Third, Joshua McDowell in his book, Evidence that Demands a Verdict, quotes Professor James Beilby, who calls this engagement of the questions, “pre-evangelism.” People cannot respond to the Gospel until we answer their objections to the Gospel. Unless we respond to their objections, we are merely presenting the Gospel as an alternative view. The Gospel is not an alternative truth. The alternative to the Gospel is error that leads to death.

Fourth, if we delve into the questions raised by the culture and espoused by those close to us, our faith will be strengthened, our confidence in Scripture and its message will grow. Christian truth, revealed in Scripture, is robust. It can stand up to the mightiest assault. Jesus said the very gates of hell will not prevail against the church.

Newbiggin predicts the outcome, if we refuse to engage the culture and instead continue to withdraw into the safe confines of our personal faith:

The church witnesses to that true end for which all creation and all human beings exist, the truth by which all alleged values are to be judged. And truth must be public truth, truth for all. A private truth for a limited circle of believers is no truth at all. Even the most devout faith will sooner or later falter and fail unless those who hold it are willing to bring it into public debate and to test it against experience in every area of life. If the Christian faith about the source and goal of human life is to be denied access to the public realm, where decisions are made on the great issues of the common life, then it cannot in the long run survive even as an option for a minority.


Sue Cyre is a past board member of the Institute on Religion & Democracy. She previously served as Executive Director of Presbyterians for Faith, Family and Ministry (PFFM), an initiative providing resources to assist adherents in their defense of the biblical theology. Cyre also served as editor of Theology Matters.

  1. Comment by Tim on February 3, 2024 at 10:17 am

    1. The denominational church is doing what the culture is doing, instead of being counter-cultural.
    2. What states, in the USA are the most Christian? The south. Why? Rural and poor. Blessed are the poor in spirit, for theirs is the kingdom of heaven.
    3. Most men think church is for women and children. Research shows that if men don’t go to church, only 1 out of 50 kids will be a regular church goer, no matter if mom goes all the time.
    4. When Moses took the Israelites out into the desert what did they want to do? The wanted to go back into slavery, because of the countryside, the food and water. In America we are slaves to our beautiful homes, cars, food, travel, parties, sexual lifestyles and our debt.
    5. Gandhi of India said, “I’d be a Christian, if it were not for the Christians.“

  2. Comment by John Sampson on February 5, 2024 at 2:28 pm

    Apologetics needs to be taught and learned but how can one get it into the curriculum of a busy church? There is no tradition of teaching apologetics. Churches are governed by tradition whatever they may say to the contrary.
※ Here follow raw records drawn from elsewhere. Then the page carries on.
First-principles data

In₂SbSe (#166) | PET-OMat-S (machine-learned potential) | incompressibility 48 GPa
As₂Ga₂InN (#44) | r²SCAN | density of states within about 0.2 eV of the Fermi energy 0.045 states/eV per atom
NNbTa (#129) | GGA-PBEsol | ΔEf -0.84 eV atom⁻¹
H₆LiMnTl₂ (#164) | HSE12s | maximum spin magnetic moment on a single atom 1.802 μ_B
AlFeH₆Na (#149), (0001)-plane biaxial strain: -1.5% | GGA-PBEsol | average volume per atom 8.8 Å^3/atom
C₆H₁₄S₅ (#5), external pressure of 3 GPa | rVV10 | average electron effective mass 1.05 mₑ
Cs₆F₂O₈STe (#216), (111)-plane biaxial strain: +3% | HSE | computed E_gap 4.07 eV
F₆SrV (#225), in the unit cell of SrMoF₆ | r2SCAN+SOC | net spin moment 0.12 μB per atom
InLa₂Pt₄Si₃ (#115), (001)-plane biaxial strain: -1% | r²SCAN | perpendicular strain ε⊥ along the (001) normal 1.235 %
C₆H₄ClNO₂ (#2), external pressure of 1.5 GPa | M08-HX | computed E_gap 6.82 eV
TiZr₇ (#71) | GGA-PBEsol | average volume per atom 21.5 Å^3/atom
Mo₃Ni₂W₃ (#99), under +3% shear between [001] and [110] | HSE | computed E_gap 0.00 eV
Bi₂CdKMgNa (#25) | HSEsol | computed direct band gap 0.162 eV
Hf₄S₆Se₄Sn (#156), external pressure of 0.5 GPa | rev-vdW-DF2 | average volume per atom 23.0 Å^3/atom
Cu2SnTe3 (Imm2), +1.5% biaxial strain in the (010) plane | r²SCAN | average volume per atom 29.3 Å^3/atom
Cd4MgZnSe4Te2 (Pmm2), at 3 GPa | HSE | unit cell dimension a 4.286 Å | b-axis length 4.306 Å | c 18.21 Å | calculated density 5.488 g cm⁻³ | ⟨dNN⟩ 2.590 Å | average nearest-neighbor distance at the 4-coordinate Zn site 2.547 Å
Co₃Ru₂ (#123) | MACE-MPA-0 (machine-learned potential) | average volume per atom 12.1 Å^3/atom
FeCo2Pd (P3m1) | DFT-LDA | element-resolved orbital moment for the most magnetic element 0.095 μ_B
Pt₃Se₄ (#12) | HSE12s | average volume per atom 20.0 Å^3/atom
Al₇CaMgSr (#115), external pressure of 2 GPa | GGA-PBEsol | density of states within about 0.4 eV of the Fermi energy 0.278 states/eV per atom
Ta2Al3 (Cmcm), at 15 GPa | GGA-PBEsol | density of states within about 0.2 eV of the Fermi energy 0.547 states/eV per atom
Al7As3Sb4 (R3m) | DFT-LDA (remark: doubtful: it includes the strain energy of another functional's geometry) | ΔEf -0.27 eV atom⁻¹
BaCrF₆ (#225) | SCAN+rVV10 | average volume per atom 21.2 Å^3/atom; vs experimental value: BaCrF6 (R-3m): volume 13.83 Å³/atom (diffraction)
Hg₂RbScTe₄ (#23) | HSE | computed direct band gap 2.371 eV | hole effective mass (harmonic mean over directions) 1.357 mₑ
HfSSe₉Ta₄ (#160) | r2SCAN+rVV10 | density of states within about 0.4 eV of the Fermi energy 0.548 states/eV per atom
Pd₅Ti₃ (#123) | GGA-PBEsol | ΔEf -0.63 eV atom⁻¹
SiSn (P3m1) | r²SCAN | unit cell dimension a 4.235 Å | c 13.99 Å | calculated density 4.489 g cm⁻³ | ⟨dNN⟩ 2.542 Å | shortest distance between tin and a neighbouring atom 2.598 Å
C2F6S (P21/m) | GW (G0W0 from HSE06) | computed direct band gap 9.324 eV
hexagonal WO3 (P6/mmm) | PET-OMat-S (machine-learned potential) | average volume per atom 15.7 Å^3/atom; vs experimental value: volume 14.99 Å³/atom (diffraction)
AgPt₂Sc₃ (#123) | MACE-MPA-0 (machine-learned potential) | average volume per atom 18.7 Å^3/atom
N₂SSeTeY₄ (#2), P-1 ordering, 80% unlike pairs | HSE | computed E_gap 2.18 eV
Mg5ZnSTe5 (P3m1) | r2SCANh | computed direct band gap 2.586 eV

{"compound": "sodium lanthanum titanate (NaLaTi₂O₆)", "space_group": "P4/mmm", "method": "GGA-PBEsol", "remark": "doubtful", "electron band mass [m_0]": 0.60}
{"compound": "M'-type yttrium tantalate", "system": "-1.5% biaxial strain in the (100) plane", "method": "DFT-LDA", "electron band mass [m_0]": 1.53}
{"compound": "hafnia (HfO₂)", "space_group": "Pbcn", "system": "at 6 GPa", "method": "GGA-PBE", "electron band mass [m_0]": 1.01}
{"compound": "Li₅InN₂Te", "space_group": "P4/mmm", "method": "rSCAN", "electron band mass [m_0]": 0.24}
{"compound": "CSi2O6", "space_group": "C222", "method": "rSCAN", "electron band mass [m_0]": 0.54}
{"compound": "NaCuO", "space_group": "I4/mmm", "system": "+2% biaxial strain in the (001) plane, other dimensions held", "method": "GGA-PBEsol", "electron band mass [m_0]": 0.59}
{"compound": "Tl₂BrI", "space_group": "P4/mmm", "method": "GGA-PBE", "electron band mass [m_0]": 0.35}
{"compound": "Li2PbMgP2O8", "space_group": "P-3", "system": "+0.8% uniaxial strain along [11-20]", "method": "DFT-LDA", "remark": "doubtful", "electron band mass [m_0]": 0.71}
{"compound": "CdSnO3", "space_group": "C2/m", "system": "+1.2% uniaxial strain along [010]", "method": "GGA-PBE", "electron band mass [m_0]": 0.19}
{"compound": "NaBiS2", "space_group": "I41/amd", "system": "-1% biaxial strain in the (001) plane", "method": "GGA-PBEsol", "electron band mass [m_0]": 0.14}
{"compound": "Zn₂STe", "space_group": "P4̄m2", "system": "-2.25% biaxial strain in the (110) plane, other dimensions held", "method": "GLLB-SC", "electron band mass [m_0]": 0.16}
{"compound": "HfTi₂VO₈", "space_group": "Cm", "method": "GGA-PBE", "remark": "doubtful: the gap is so narrow that the bands may be inverted", "electron band mass [m_0]": 1.59}
{"compound": "InScZnO₄", "space_group": "R3m", "system": "+1.6% biaxial strain in the (11-20) plane", "method": "GGA-PBE", "electron band mass [m_0]": 0.26}
{"compound": "Mg₂ZrGeO₆", "space_group": "R3", "method": "mBJ", "electron band mass [m_0]": 0.91}
{"compound": "Pb₃SSe₂", "space_group": "P3̄m1", "method": "GGA-PBE", "remark": "doubtful: the gap is so narrow that the bands may be inverted", "electron band mass [m_0]": 0.12}
{"compound": "Mg₄HfN₄", "space_group": "P4̄3m", "method": "GGA-PBE", "electron band mass [m_0]": 0.35}
{"compound": "Ga₂PAs", "space_group": "Cm", "system": "-3% biaxial strain in the (100) plane", "method": "r²SCAN", "electron band mass [m_0]": 0.34}
{"compound": "Hf₃SSe₅", "space_group": "R3", "system": "+0.5% biaxial strain in the (0001) plane", "method": "SCAN", "electron band mass [m_0]": 0.52}
{"compound": "cubic cesium lead bromide", "method": "GGA-PBE", "electron band mass [m_0]": 0.22}
{"compound": "MgZnTe₂", "space_group": "P3m1", "system": "+1.2% biaxial strain in the (0001) plane", "method": "GGA-PBEsol", "electron band mass [m_0]": 0.12}
{"compound": "PbSrSn₂O₆", "space_group": "I4̄2m", "method": "r²SCAN", "electron band mass [m_0]": 0.39}
{"compound": "germania (GeO₂)", "space_group": "C222₁", "system": "-1% biaxial strain in the (001) plane", "method": "GGA-PBEsol", "electron band mass [m_0]": 0.48}
{"compound": "Hf2ZrTiO8", "space_group": "I-42m", "system": "-2% uniaxial strain along [110]", "method": "r²SCAN", "remark": "doubtful", "electron band mass [m_0]": 2.47}
{"compound": "Li₃Cl₂F", "space_group": "I4/mmm", "method": "GGA-PBEsol", "electron band mass [m_0]": 0.55}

Q: What does PET-OMAD-S (machine-learned potential) give for RbBrCl2 (space group R-3m)?
A: The formation enthalpy is -1.13 eV atom⁻¹.
As measured, RbBrCl2 (phase not stated) has a formation enthalpy of -116.2 kcal/mol (298 K).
First-principles data

According to r2SCAN meta-GGA, Ga₄InN₂As₃ (space group R3m) (at 6 GPa) has a relative volume variation of -6.045 %. According to r2SCAN meta-GGA, α-germanium monotelluride (space group R3m) (at 0.5 GPa) has a relative volume variation of -1.658 %. At the r2SCAN meta-GGA level, wurtzite cadmium(II) selenide (at 6 GPa) shows a relative volume variation of -8.912 %. According to r2SCAN meta-GGA, scandium monotelluride (space group P6₃/mmc) (at 4.5 GPa) has a relative volume variation of -5.679 %.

Computed values

We ran HSE06 on MnSiN2 (P63/mmc) (remark: not the ground state) and found that its polycrystalline shear modulus in the Voigt-Reuss-Hill approximation is 163.9 GPa, its Young's modulus (Voigt–Reuss–Hill average) is 396.1 GPa, its elastic stiffness constant C11 is 350.7 GPa, its elastic stiffness constant C12 is 86.46 GPa, its elastic stiffness constant C13 is 131.6 GPa and its elastic stiffness constant C33 is 796.4 GPa.
We ran evGW@r²SCAN on ordered GeSb2Se0.5Te3.5 (No. 6) (+1.12% shear deformation between [010] and [001]) (remark: doubtful) and found that its calculated electronic band gap is 0.41 eV.
When Mn3Cr5Fe3Si5 (No. 160) (-3% biaxial strain parallel to (0001)) is calculated with PET-OMat-S (machine-learned potential), the E(ε) − E(0) is 25.39 meV/atom and the mean in-plane stress σ∥ (positive = tensile) is -12.57 GPa.
We ran r2SCAN on InZnVF6 (No. 149) (spin-restricted) and found that its cell length a is 5.352 Å, its cell parameter along the c axis is 5.836 Å, its mass per unit volume is 3.959 g/cm^3 and its mean nearest-neighbour (NN) spacing is 2.043 Å.
We ran LDA on BaAlGeH (No. 156) (ε = +1.5% along [0001], all other strain components zero) and found that its effective mass of electrons is 0.25 m0.
When Hf11Mo (No. 71) is calculated with PET-MAD-S 1.6 (machine-learned potential), the E_f is 0.05 eV atom⁻¹.
We ran PBEsol on ordered PbGe0.2Sn0.8 (No. 160) and found that its volume per atom is 36.8 Å³ per atom.
We ran PBEsol on RuFe3Al4 (No. 123) and found that its electronic density of states near the Fermi level (within about 0.2 eV) is 1.000 states/eV per atom, its spin polarization P close to the Fermi level is -59.24 %, its polycrystalline shear modulus in the Voigt-Reuss-Hill approximation is 108.1 GPa, its Young's modulus (Voigt–Reuss–Hill average) is 272.9 GPa, its elastic stiffness constant C11 is 281.2 GPa and its elastic stiffness constant C12 is 131.9 GPa.
When SbB4N5 (I-4) (on the lattice of AlB4N5) is calculated with HSE06, the calculated electronic band gap is 0.71 eV.
When YRhC (No. 131) is calculated with PET-OMat-S (machine-learned potential), the E_f is -0.48 eV atom⁻¹.
When SnGeSSe3 (P21/m) (+4.5% biaxial strain in the (100) plane) is calculated with B1WC (remark: doubtful), the calculated direct band gap is 1.002 eV.
When SrMgZnF6 (No. 149) (+1% (0001) biaxial strain, out-of-plane dimension fixed) is calculated with PBEsol, the E(ε) − E(0) is 1.190 meV/atom and the mean in-plane stress σ∥ (positive = tensile) is 1.728 GPa.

Computed values

Within DFT-HSE06, RuBi2 (C2/m) is found to have a volume per atom of 25.3 Å³ per atom.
Simulation summary

| formula | space group | system | functional | remark | result |
|---|---|---|---|---|---|
| ZrSe$_{2}$ (zirconium selenide) | - | two-dimensional (2D) nanosheet, in-plane uniaxial ε = +6%, ⊥ shortest lattice translation | GGA-PBEsol | without LO-TO splitting | highest phonon wavenumber at q = 0 (without LO–TO splitting) 243 1/cm |
| Ta | Im-3m | - | r²SCAN | - | electronic DOS in a window of about ±0.2 eV centered on the Fermi energy 1.266 states/eV per atom; Fermi-surface average of v$_{F}$ 6.123 10⁵ m/s |
| sodium bismuth fluoride NaBiF6 | Fm-3m, cubic | - | LDA | doubtful | hole effective mass m$_{h}$* harmonically averaged over directions 4.071 mₑ |
| Ti$_{3}$CN$_{2}$ | #15 | - | GFN1-xTB (tight binding) | - | bulk elastic modulus 246 GPa |
| NiCu$_{3}$As$_{2}$ (nickel copper arsenide) | #115 | - | LDA | - | formation energy per atom -0.07 eV per atom |
| Ba$_{2}$OBr$_{2}$ | #72 | lattice parameters set to Ba$_{2}$OI$_{2}$ values | vdW-DF-cx | without LO-TO splitting | highest phonon wavenumber at q = 0 (without LO–TO splitting) 394 1/cm |
| Heusler TiNi2Ga | Fm-3m | on the lattice of TiNi2Al | rev-vdW-DF2 | - | electronic DOS in a window of about ±0.2 eV centered on the Fermi energy 0.855 states/eV per atom; Fermi-surface average of v$_{F}$ 2.843 10⁵ m/s; maximum atom-resolved spin moment 0.000 Bohr magnetons |
| ordered Mg$_{0.375}$Zn$_{0.625}$O | #6 | under biaxial strain of -1% in the (001) plane | WC | - | volume 12.4 Å3/atom |
| intermetallic Mo$_{2}$Ni$_{3}$Ag$_{3}$ | #6 | +1.5% [010]/[100] shear strain | PET-OMat-S (machine-learned potential) | - | energy relative to the unstrained structure 0.515 meV atom⁻¹; shear stress component 0.756 GPa |
| ZrMoCN | #160 | - | SevenNet-0 (machine-learned potential) | - | Voigt–Reuss–Hill shear modulus 48.29 GPa; Hill Young's modulus E$_{H}$ 134.8 GPa; elastic constant C$_{11}$ 275.7 GPa; elastic constant C$_{12}$ 196.9 GPa; elastic constant C$_{13}$ 174.9 GPa; elastic constant C$_{33}$ 298.5 GPa |
| PtSi (platinum silicide) | #198 | lattice parameters set to CoSi values | GGA-PBE | - | frequency of the lowest Γ-point optical mode (negative values denote imaginary frequencies) 79.12 1/cm |
| ZnSnO$_{3}$ (zinc tin oxide) | #29 | - | GGA-PBEsol | - | electron band mass 0.15 mₑ |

Within DFT-PBEsol, hexagonal ruthenium niobium nitride RuNbN2 (P-6m2) is found to have a ρλ figure of merit for basal-plane transport of 9.101 10⁻¹⁶ Ω m² and a ρ_0λ along c of 7.103 10⁻¹⁶ Ω m².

  3. Comment by Salvatore Anthony Luiso on February 9, 2024 at 2:31 am

    There are churches that excel at teaching orthodox Christian doctrine to their members, and there are churches that take the time and make the effort to teach apologetics. Many more could do likewise, but don’t because it’s not a priority for them.

    With all due respect to the late Lesslie Newbigin: I think the history of the Early Church refutes the following assertion of his, as Christianity grew for almost three centuries in the Roman Empire before Constantine issued the Edict of Milan. Maybe I do not properly understand what he means by “the public realm, where decisions are made on the great issues of the common life” and “the long run”?

    “If the Christian faith about the source and goal of human life is to be denied access to the public realm, where decisions are made on the great issues of the common life, then it cannot in the long run survive even as an option for a minority.”